I'm sitting here with the intention of doing a lot but instead I feel overwhelmed. I just made myself cum, maybe a half hour ago and I shared it with Rob for the first time since we met up. I slowly sent pictures of the whole process. They were black and white taken in my white armchair. I had knee high stockings on, the same ones I wore as he fucked me in England, and a pair of panties, not much else. And no, I'm not posting them, they are for him only.
I worked alone, he wasn't an active participant in my orgasm, he was at work. I sent them knowing he was enjoying them, reading his words of encouragement but working alone in my fantasies.
I knelt down in front of the chair on a little foot stool. I took the last few pictures and then I switched to video. I wanted to send a clip of me cumming. I bent over to lean on the chair and as I did the memories of him fucking me over the back of an armchair flooded my mind and my orgasm hit hard. I wasn't ready, I wasn't expecting it. Video-op lost.
Since we met I've been quiet with him. I had to take some time. I was in what I could only describe as a 'rut'. He asked me about my rut after I came. I tried to explain it in a text, but he already knows. It's not hard to figure out. I had a million things going on in my mind and they were obscuring reality. I have found that without realizing it we delude ourselves into thinking things, even if we consciously know that they can't happen. It's like we know something through to the core but there's a minuscule part of us that still hopes or believes or wishes it could be different. And maybe it is, in a parallel universe somewhere, maybe that's why that one little part is so convincing.
I'll be leaving for a long trip at the end of December with the Bf. We'll be travelling for 50 days, Panama and Costa Rica. I am really looking forward to this. I love Mexico and Central America so I think it'll be good. I am also looking forward to the time away. I'll still be connected, on occasion, I think. But I hope to take a step back from everything from work to the internet.
I had a lot planned this afternoon. I was supposed to make Christmas presents. Instead I'm sitting here organizing my thoughts onto a blank page. Maybe it's for the best though. I think I needed it.
3 comments:
"I have found that without realizing it we delude ourselves into thinking things, even if we consciously know that they can't happen. It's like we know something through to the core but there's a minuscule part of us that still hopes or believes or wishes it could be different."

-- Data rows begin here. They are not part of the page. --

{"compound": "Sr2ZrRuO6", "space_group": "I4/m", "system": "P = 1.5 GPa", "method": "DFT-r2SCAN", "magnetic moment per atom [Bohr magnetons per atom]": 0.20}
{"compound": "La4RhNi6Sb6", "space_group": "Im-3m", "method": "DFT-PBE", "maximum site-projected spin moment [μ_B]": 0.000}
{"compound": "LaTiAl4", "space_group": "P6/mmm", "method": "DFT-PBEsol", "near-Fermi-level density of states (DOS, window half-width ≈ 0.2 eV) [states/eV per atom]": 0.607}
{"compound": "ordered Zr0.5Ti0.5N", "space_group": "C2/m", "system": "[001] axis strained uniaxially by -4.5%", "method": "DFT-r2SCAN", "near-Fermi-level density of states (DOS, window half-width ≈ 0.4 eV) [states/eV per atom]": 0.373, "strain energy [meV atom⁻¹]": 28.77, "uniaxial stress σ (positive in tension) [GPa]": -19.10}
{"compound": "Pb2AlBiO6", "space_group": "P4/mmm", "method": "MACE-MPA-0 (machine-learned potential)", "cell volume per atom [Å^3/atom]": 13.8}
{"compound": "Na2W3O9", "space_group": "P-3m1", "method": "DFT-PBEsol", "near-Fermi-level density of states (DOS, window half-width ≈ 0.4 eV) [states/eV per atom]": 0.163}
{"compound": "Mg4MnO5", "space_group": "R-3m", "system": "+1.6% uniaxial strain along [0001]", "method": "PBEsol+U", "magnetic moment per atom [Bohr magnetons per atom]": 0.50}
{"compound": "Ga3NP2", "space_group": "P3m1", "method": "DFT-PBEsol", "E_f [eV per atom]": -0.25}
{"compound": "HfVN2", "space_group": "P4/mmm", "system": "nonmagnetic calculation", "method": "DFT (LDA)", "near-Fermi-level density of states (DOS, window half-width ≈ 0.4 eV) [states/eV per atom]": 0.726}
{"compound": "Fe2CoAl", "space_group": "P4/mmm", "system": "sheared by +3% between the [110] and [001] axes", "method": "DFT-PBEsol", "magnetic moment per atom [Bohr magnetons per atom]": 1.37}
{"compound": "Cs5AgTe3", "space_group": "P-62m", "method": "DFT-PBE", "calculated minimum vertical band gap [eV]": 1.154}
{"compound": "HfZrTiO6", "space_group": "P3m1", "method": "MACE-MPA-0 (machine-learned potential)", "E_f [eV per atom]": -3.34}
{"compound": "rock-salt ZrN", "space_group": "Fm-3m", "system": "(110) biaxial strain, ε_∥ = +4.5%, ε_⊥ = 0", "method": "vdW-DF", "frequency of the lowest Γ-point optical mode (negative values denote imaginary frequencies) [cm^-1]": 344.5}
{"compound": "Hf2ZrCN2", "space_group": "I4/mmm", "method": "RPBE", "remark": "doubtful: it includes the strain energy of another functional's geometry", "E_f [eV per atom]": -1.38}
{"compound": "NbMoS4", "space_group": "P-6m2", "system": "[11-20] axis strained uniaxially by +0.75%", "method": "PBE+D3(BJ)", "mean transverse normal strain [%]": -0.143}
{"compound": "ScAlO3", "space_group": "I4/mcm", "system": "with the lattice vectors of YAlO3", "method": "DFT-PBEsol", "calculated band gap [eV]": 2.42}
{"compound": "ordered AlSe0.5S0.5", "space_group": "P3m1", "system": "+1.5% (0001) biaxial strain", "method": "PET-OMAD-S+D3(BJ) (machine-learned potential)", "strain energy [meV atom⁻¹]": 3.493, "mean in-plane stress σ_∥ (positive = tensile) [GPa]": 1.670}
{"compound": "cuprite (Cu2O)", "experiment": "C11 121 GPa, C12 105 GPa (cuprite, simple cubic, quoted earlier experiment), Poisson's ratio 0.453 (Cu2O type, 293 K, Hill average from single-crystal elastic constants, ultrasonic pulse), longitudinal speed of sound 4.5 km/s (single crystal), Debye temperature 188 K", "method": "DFT-PBEsol", "remark": "doubtful", "c11 [GPa]": 140.0, "c12 [GPa]": 125.1, "Poisson's ratio (Voigt–Reuss–Hill average)": 0.478, "speed of sound (longitudinal, polycrystalline) [km/s]": 4.686, "polycrystalline shear wave velocity [km/s]": 0.954, "Θ_D (elastic) [K]": 139.3}
{"compound": "ordered Ge0.75Si0.25", "space_group": "P-6m2", "system": "[0001] axis strained uniaxially by -1.5%", "method": "DFT-r2SCAN", "frequency of the lowest Γ-point optical mode (negative values denote imaginary frequencies) [cm^-1]": 49.79}
{"compound": "ordered BaZr0.5Ti0.5O3", "space_group": "Fm-3m", "system": "P = 7.5 GPa", "method": "DFT (LDA)", "hole effective mass m_h* harmonically averaged over directions [mₑ]": 1.139}
{"compound": "MnPt4Ni3", "space_group": "P4mm", "method": "DFT-r2SCAN", "calculated band gap [eV]": 0.00}
{"compound": "Au4CuIn2Sn", "space_group": "Pmm2", "system": "at 16 GPa", "method": "r²SCAN+D3(BJ)", "near-Fermi-level density of states (DOS, window half-width ≈ 0.2 eV) [states/eV per atom]": 0.292}
{"compound": "PbHg2ZnTe4", "space_group": "Amm2", "method": "DFT-PBEsol", "E_f [eV per atom]": -0.14}
{"compound": "ordered W0.5Mo0.5Se2", "space_group": "P-6m2", "system": "(0001) biaxial strain, ε_∥ = +1.6%, ε_⊥ = 0", "method": "PBE+D3(BJ)", "frequency of the lowest Γ-point optical mode (negative values denote imaginary frequencies) [cm^-1]": 26.05}
{"compound": "ordered InSb0.8As0.2", "space_group": "R3m", "method": "DFT (LDA)", "density ρ [g/cc]": 5.820, "mean distance to the closest neighbouring atom [Å]": 2.739, "cell parameter a [Å]": 4.511, "unit-cell parameter c [Å]": 55.19, "avg. NN distance at the Sb site (4 neighbors) [Å]": 2.782}
{"compound": "ZrHfCN", "space_group": "Cm", "method": "revPBE", "near-Fermi-level density of states (DOS, window half-width ≈ 0.2 eV) [states/eV per atom]": 0.242}
{"compound": "Cd2ZnSe3", "space_group": "I-4m2", "method": "DFT-PBE", "hole effective mass m_h* harmonically averaged over directions [mₑ]": 0.164}
{"compound": "CeCu2SiGe", "space_group": "I4mm", "system": "-0.8% biaxial strain in the (100) plane", "method": "DFT-PBEsol", "remark": "doubtful", "near-Fermi-level density of states (DOS, window half-width ≈ 0.2 eV) [states/eV per atom]": 1.011}
{"compound": "ZrMoCN", "space_group": "R3m", "method": "DFT-PBE", "near-Fermi-level density of states (DOS, window half-width ≈ 0.2 eV) [states/eV per atom]": 0.386, "Fermi-surface average of v_F [10⁵ m/s]": 4.852}
{"compound": "ZrSiO4", "space_group": "F-43m", "experiment": "ZrSiO4 (zircon, I41/amd): shear modulus 109 GPa (single crystal, 298 K, isotropic average, nonmetamict), Young's modulus 207 GPa (ceramic, 5-15% porosity), Poisson's ratio 0.25 (298 K)", "method": "MACE-MPA-0 (machine-learned potential)", "VRH shear modulus G [GPa]": 15.51, "Young's modulus (Voigt–Reuss–Hill average) [GPa]": 44.24, "c11 [GPa]": 113.2, "c12 [GPa]": 92.58, "c44 [GPa]": 20.40, "Poisson's ratio (Voigt–Reuss–Hill average)": 0.426}
{"compound": "TiMoN2", "space_group": "P-3m1", "method": "DFT-r2SCAN", "cell volume per atom [Å^3/atom]": 9.8}
{"compound": "ordered Sn0.5Ge0.5As", "space_group": "I-42d", "method": "AM05", "E_f [eV per atom]": 0.14}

I pray to wake up in that parallel universe every day, I live in it every night in my dreams...
I think i;m doing the same, i have sheets and sheets of paper in front of me mapping out a proposed 30/60/90 day plan and trying to keep it real but get the feeling the plan is for someone not me.
i just spent 10 days in Jakarta and after the first 3 days the reality of the country starts to come rushing in and is at the forefront of your mind while you work and manipulate the their world. one of the reasons i dont like going to Kaula Lumpur, the reality of the time spent there is very,,,,, real
but on both occasions my lover flew in and spent a few nights, where then the reality didnt matter
dog3oy
(yep i'm still out here)
Peter: I wonder how well that parallel universe gets on. Maybe it's just like this one but with different actors. Who knows.
Dog3oy: No way! Can't believe you're still around. I'd lost all hope. lol
Anyhow it's nice to see you back here. It's odd how reality can appear and disappear like that. It's invasive when "real" reality encroaches on our "invented" realities. I hope things are going well with your lover.